◆ TASK PROMPT
Return all lines of the data in which the string "lattice" occurs.

◆ EXTRACTED MATERIAL
Relaxed structures: Pb5CdSe3Te3

In Pb5CdSe3Te3, every Cd atom was replaced by Mg or Hg. Each began in the structure of Pb5CdSe3Te3, and the atoms and the lattice relaxed within its symmetry.

Pb5CdSe3Te3 (P3m1), relaxed in HSE06 (VASP):
{"group": "P3m1", "cell": {"a": 4.426, "c": 21.674}, "sites": [["Cd", "1a", 0, 0, 0.0819], ["Pb", "1a", 0, 0, 0.5921], ["Pb", "1b", "1/3", "2/3", 0.23], ["Pb", "1b", "1/3", "2/3", 0.7522], ["Pb", "1c", "2/3", "1/3", 0.411], ["Pb", "1c", "2/3", "1/3", 0.9336], ["Se", "1b", "1/3", "2/3", 0.0143], ["Se", "1c", "2/3", "1/3", 0.1489], ["Se", "1c", "2/3", "1/3", 0.6718], ["Te", "1a", 0, 0, 0.3204], ["Te", "1a", 0, 0, 0.8427], ["Te", "1b", "1/3", "2/3", 0.5012]]}

Pb5CdSe3Te3 (P3m1), relaxed in PBEsol (GPAW):
{"group": "P3m1", "cell": {"a": 4.373, "c": 21.37}, "sites": [["Cd", "1a", 0, 0, 0.0818], ["Pb", "1a", 0, 0, 0.5924], ["Pb", "1b", "1/3", "2/3", 0.2292], ["Pb", "1b", "1/3", "2/3", 0.7526], ["Pb", "1c", "2/3", "1/3", 0.4104], ["Pb", "1c", "2/3", "1/3", 0.9342], ["Se", "1b", "1/3", "2/3", 0.0152], ["Se", "1c", "2/3", "1/3", 0.1481], ["Se", "1c", "2/3", "1/3", 0.6719], ["Te", "1a", 0, 0, 0.3198], ["Te", "1a", 0, 0, 0.8432], ["Te", "1b", "1/3", "2/3", 0.5012]]}

Pb5MgSe3Te3 (P3m1), relaxed in HSE06 (VASP):
{"group": "P3m1", "cell": {"a": 4.395, "c": 21.734}, "sites": [["Mg", "1a", 0, 0, 0.0818], ["Pb", "1a", 0, 0, 0.592], ["Pb", "1b", "1/3", "2/3", 0.2284], ["Pb", "1b", "1/3", "2/3", 0.753], ["Pb", "1c", "2/3", "1/3", 0.4101], ["Pb", "1c", "2/3", "1/3", 0.9351], ["Se", "1b", "1/3", "2/3", 0.0179], ["Se", "1c", "2/3", "1/3", 0.1455], ["Se", "1c", "2/3", "1/3", 0.6723], ["Te", "1a", 0, 0, 0.3192], ["Te", "1a", 0, 0, 0.844], ["Te", "1b", "1/3", "2/3", 0.5008]]}

Pb5MgSe3Te3 (P3m1), relaxed in PBEsol (GPAW):
{"group": "P3m1", "cell": {"a": 4.352, "c": 21.451}, "sites": [["Mg", "1a", 0, 0, 0.0817], ["Pb", "1a", 0, 0, 0.5923], ["Pb", "1b", "1/3", "2/3", 0.2286], ["Pb", "1b", "1/3", "2/3", 0.7527], ["Pb", "1c", "2/3", "1/3", 0.4103], ["Pb", "1c", "2/3", "1/3", 0.9346], ["Se", "1b", "1/3", "2/3", 0.0176], ["Se", "1c", "2/3", "1/3", 0.1457], ["Se", "1c", "2/3", "1/3", 0.6722], ["Te", "1a", 0, 0, 0.3194], ["Te", "1a", 0, 0, 0.8437], ["Te", "1b", "1/3", "2/3", 0.5011]]}

Pb5MgSe3Te3 (P3m1), relaxed in r2SCAN (VASP):
{"group": "P3m1", "cell": {"a": 4.404, "c": 21.819}, "sites": [["Mg", "1a", 0, 0, 0.0818], ["Pb", "1a", 0, 0, 0.5922], ["Pb", "1b", "1/3", "2/3", 0.2285], ["Pb", "1b", "1/3", "2/3", 0.7529], ["Pb", "1c", "2/3", "1/3", 0.4102], ["Pb", "1c", "2/3", "1/3", 0.9349], ["Se", "1b", "1/3", "2/3", 0.0179], ["Se", "1c", "2/3", "1/3", 0.1454], ["Se", "1c", "2/3", "1/3", 0.6723], ["Te", "1a", 0, 0, 0.3193], ["Te", "1a", 0, 0, 0.8439], ["Te", "1b", "1/3", "2/3", 0.501]]}

Pb5MgSe3Te3 (P3m1), held on the lattice of Pb5CdSe3Te3, relaxed in HSE06 (VASP):
{"group": "P3m1", "cell": {"a": 4.426, "c": 21.673}, "sites": [["Mg", "1a", 0, 0, 0.0819], ["Pb", "1a", 0, 0, 0.592], ["Pb", "1b", "1/3", "2/3", 0.2284], ["Pb", "1b", "1/3", "2/3", 0.7529], ["Pb", "1c", "2/3", "1/3", 0.4101], ["Pb", "1c", "2/3", "1/3", 0.9351], ["Se", "1b", "1/3", "2/3", 0.0178], ["Se", "1c", "2/3", "1/3", 0.1456], ["Se", "1c", "2/3", "1/3", 0.6722], ["Te", "1a", 0, 0, 0.3193], ["Te", "1a", 0, 0, 0.844], ["Te", "1b", "1/3", "2/3", 0.5008]]}

Pb5MgSe3Te3 (P3m1), held on the lattice of Pb5CdSe3Te3, relaxed in PBEsol (GPAW):
{"group": "P3m1", "cell": {"a": 4.373, "c": 21.371}, "sites": [["Mg", "1a", 0, 0, 0.0817], ["Pb", "1a", 0, 0, 0.5924], ["Pb", "1b", "1/3", "2/3", 0.2286], ["Pb", "1b", "1/3", "2/3", 0.7527], ["Pb", "1c", "2/3", "1/3", 0.4102], ["Pb", "1c", "2/3", "1/3", 0.9348], ["Se", "1b", "1/3", "2/3", 0.0177], ["Se", "1c", "2/3", "1/3", 0.1456], ["Se", "1c", "2/3", "1/3", 0.6722], ["Te", "1a", 0, 0, 0.3193], ["Te", "1a", 0, 0, 0.8437], ["Te", "1b", "1/3", "2/3", 0.5011]]}

Pb5MgSe3Te3 (P3m1), held on the lattice of Pb5CdSe3Te3, relaxed in r2SCAN (VASP):
{"group": "P3m1", "cell": {"a": 4.436, "c": 21.729}, "sites": [["Mg", "1a", 0, 0, 0.0818], ["Pb", "1a", 0, 0, 0.5923], ["Pb", "1b", "1/3", "2/3", 0.2286], ["Pb", "1b", "1/3", "2/3", 0.7528], ["Pb", "1c", "2/3", "1/3", 0.4103], ["Pb", "1c", "2/3", "1/3", 0.9348], ["Se", "1b", "1/3", "2/3", 0.0178], ["Se", "1c", "2/3", "1/3", 0.1454], ["Se", "1c", "2/3", "1/3", 0.6722], ["Te", "1a", 0, 0, 0.3193], ["Te", "1a", 0, 0, 0.8438], ["Te", "1b", "1/3", "2/3", 0.5011]]}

◆ ANSWER TO THIS EXERCISE
In Pb5CdSe3Te3, every Cd atom was replaced by Mg or Hg. Each began in the structure of Pb5CdSe3Te3, and the atoms and the lattice relaxed within its symmetry.
Pb5MgSe3Te3 (P3m1), held on the lattice of Pb5CdSe3Te3, relaxed in HSE06 (VASP):
Pb5MgSe3Te3 (P3m1), held on the lattice of Pb5CdSe3Te3, relaxed in PBEsol (GPAW):
Pb5MgSe3Te3 (P3m1), held on the lattice of Pb5CdSe3Te3, relaxed in r2SCAN (VASP):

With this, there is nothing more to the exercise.